Di Maio’s anti-establishment 5-Star Movement and its coalition partner, the League, are pushing Tria, an academic not affiliated to either party, to ramp up the fiscal deficit to finance their promises of tax cuts and higher welfare spending.
The cabinet is due to sign off on the new targets for economic growth, the deficit and public debt for 2018-2021, with most attention focused on the 2019 deficit goal.
Tria has softened an initial insistence the deficit should not exceed 1.6 percent of gross domestic product and is now willing to accept a ratio of around 1.9 percent, government sources have said.

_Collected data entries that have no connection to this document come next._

With r2SCAN+rVV10, we obtain for Sc$_{2}$O (space group No. 164) a shear modulus of 77 GPa and a Young's modulus of 188 GPa.
Calculations on SrHfN$_{2}$ (space group No. 129) with r2SCANh yield a formation energy of -1.62 eV/atom.
With r²SCAN, we obtain for NiPt$_{3}$Al$_{4}$ (space group No. 146) a bulk modulus of 194 GPa.
With r²SCAN, we obtain for Mg2ScO2(BO3) (space group Pbam) a bulk modulus of 158 GPa.
With r²SCAN, we obtain for MgSiB$_{2}$ (space group No. 131) a shear modulus of 81 GPa and a Young's modulus of 201 GPa.
Calculations on CaFe15ScGe7O32 (space group P1) with r2SCAN+U yield a formation energy of -1.85 eV/atom.
With HSE06, we obtain for Mg$_{3}$In$_{36}$CrN$_{40}$ (space group No. 6) a theoretical band gap of 0.91 eV.
Calculations on GdCuHg$_{10}$Se$_{4}$S$_{8}$ (space group No. 1) with r2SCANh yield a net magnetic moment of 0.29 μB/atom.
Calculations on Mn$_{5}$OsN$_{2}$ (space group No. 65) with r²SCAN yield a formation energy of -0.35 eV/atom.
With r²SCAN, we obtain for Sr$_{3}$ScIrO$_{6}$ (space group No. 167) a density of 6.58 g/cm³ and a cohesive energy of 5.83 eV/atom.
With r²SCAN, we obtain for NdRu₂P₂ (space group I4/mmm, tetragonal) a density of 8.06 g/cm³, an energy above competing phases of -51 meV/atom and a states at Fermi level of 0.38 per eV per atom.
With r2SCAN+rVV10, we obtain for Na$_{2}$Sc$_{3}$Te$_{4}$ (space group No. 164) a bulk modulus of 27 GPa.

That would compare with a current target of 1.6 percent for this year, and would be sharply up from a 0.8 percent goal pencilled in for 2019 by the previous centre-left administration.
Tria’s Treasury department forecasts that a 2019 deficit above 1.9 percent would put at risk debt containment, a source familiar with the matter said on Thursday.
However, the League and 5-Star, which formed a government in June, have both been pushing for a deficit between 2 percent and 2.5 percent to fund their election promises.
Late on Wednesday a source from the ruling majority said the parties wanted the goal set at 2.4 percent, as meetings continued to try to break the impasse.
The targets form the framework for the 2019 budget, which must be approved by the cabinet by Oct. 20.
Tria said on Wednesday the budget would include the parties’ flagship policies, including a basic income for the poor and a lower retirement age, though it remains unclear how wide-ranging such measures will initially be and how they will be financed.
The League and 5-Star, rivals ahead of an inconclusive election in March, say they will govern together for a full five-year term and phase in most of their policies gradually.
Financial markets have been nervous since the government took office due to fears its spending plans will boost Italy’s debt, which is already the highest in the euro zone after Greece’s as a proportion of GDP – around 131 percent.
Italy’s government bonds had rallied this week on the expectation Tria could water down the coalition’s more radical proposals and keep a lid on public finances.
In a speech on Wednesday Tria tried to strike a balance between promising a growth-friendly, expansionary budget and maintaining the trust of markets as well as avoiding a head-on clash with the European Commission.
“We are working on a mix of policies that show everyone they should have confidence in Italy, not only in our public finances but in our economic growth,” he said.